In accordance with a different non-illustrated embodiment, the tubular body is obtained with more than two rigid profiles, e.g. three or four profiles which will be provided with arched walls respectively extended for one third or for one fourth of circumference.
According to the invention, the present process for manufacturing a transfer head comprises a step of rubberizing the tubular body 46, in which at least one layer of polymer material 48 (in particular an elastomeric material, such as preferably rubber) is fixed on the outer surface 47 of the tubular body 46.
From such layer of polymer material 48, the polymer material covering 28 of the transfer head 1 is obtained, as described in detail hereinbelow.
Advantageously, the rubberizing step comprises a stage of fixing the layer of polymer material 48 on the outer surface 47 of the tubular body 46 by means of an adhesive material. In such fixing stage, the layer of polymer material 48, in the form of a flexible sheet, is wound around the outer surface 47 of the tubular body 46 covered with a layer of the aforesaid adhesive material.

========================================

● Problem:
According to the excerpt on manufacturing a transfer head, what is used to fix the layer of polymer material 48 on the outer surface 47 of the tubular body 46?

========================================

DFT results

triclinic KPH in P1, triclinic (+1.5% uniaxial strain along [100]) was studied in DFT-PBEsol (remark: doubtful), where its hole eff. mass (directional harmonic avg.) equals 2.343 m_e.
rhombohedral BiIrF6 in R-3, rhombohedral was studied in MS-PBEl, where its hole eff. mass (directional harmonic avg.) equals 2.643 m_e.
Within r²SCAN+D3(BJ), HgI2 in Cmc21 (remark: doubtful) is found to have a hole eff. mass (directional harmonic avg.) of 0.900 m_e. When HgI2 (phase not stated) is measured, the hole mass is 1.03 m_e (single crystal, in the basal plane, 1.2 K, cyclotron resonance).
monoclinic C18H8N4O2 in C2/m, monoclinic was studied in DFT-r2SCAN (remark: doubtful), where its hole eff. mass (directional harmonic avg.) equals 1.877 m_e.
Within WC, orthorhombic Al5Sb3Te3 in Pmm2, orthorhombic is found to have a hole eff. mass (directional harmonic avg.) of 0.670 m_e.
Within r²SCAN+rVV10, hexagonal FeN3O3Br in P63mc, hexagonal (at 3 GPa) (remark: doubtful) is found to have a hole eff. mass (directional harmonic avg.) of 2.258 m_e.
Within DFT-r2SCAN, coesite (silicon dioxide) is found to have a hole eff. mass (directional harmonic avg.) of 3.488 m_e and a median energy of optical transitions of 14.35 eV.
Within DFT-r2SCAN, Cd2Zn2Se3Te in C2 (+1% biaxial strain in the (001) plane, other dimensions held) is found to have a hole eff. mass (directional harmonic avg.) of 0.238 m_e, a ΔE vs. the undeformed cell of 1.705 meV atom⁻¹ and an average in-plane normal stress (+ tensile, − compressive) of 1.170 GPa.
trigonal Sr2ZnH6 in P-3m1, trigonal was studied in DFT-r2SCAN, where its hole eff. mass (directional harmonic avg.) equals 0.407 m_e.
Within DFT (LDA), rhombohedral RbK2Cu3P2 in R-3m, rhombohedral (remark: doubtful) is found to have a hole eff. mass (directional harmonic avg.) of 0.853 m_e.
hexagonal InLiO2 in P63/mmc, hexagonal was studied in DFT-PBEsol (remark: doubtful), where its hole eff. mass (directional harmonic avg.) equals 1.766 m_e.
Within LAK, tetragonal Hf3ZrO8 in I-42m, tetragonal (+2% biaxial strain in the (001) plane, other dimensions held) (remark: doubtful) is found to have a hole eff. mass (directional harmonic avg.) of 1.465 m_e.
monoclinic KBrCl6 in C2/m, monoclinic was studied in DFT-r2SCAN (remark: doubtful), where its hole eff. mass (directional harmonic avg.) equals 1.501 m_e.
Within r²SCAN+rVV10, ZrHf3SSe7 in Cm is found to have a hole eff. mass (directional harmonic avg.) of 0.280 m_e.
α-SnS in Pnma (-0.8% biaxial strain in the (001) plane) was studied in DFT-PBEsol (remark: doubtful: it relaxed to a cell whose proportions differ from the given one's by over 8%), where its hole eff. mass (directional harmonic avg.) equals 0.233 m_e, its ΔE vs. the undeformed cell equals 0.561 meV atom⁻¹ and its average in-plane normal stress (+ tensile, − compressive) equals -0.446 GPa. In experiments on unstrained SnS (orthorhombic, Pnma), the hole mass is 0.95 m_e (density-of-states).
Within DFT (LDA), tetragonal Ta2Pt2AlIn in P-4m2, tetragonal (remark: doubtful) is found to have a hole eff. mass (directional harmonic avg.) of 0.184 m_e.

========================================

● Answer section:
An adhesive material.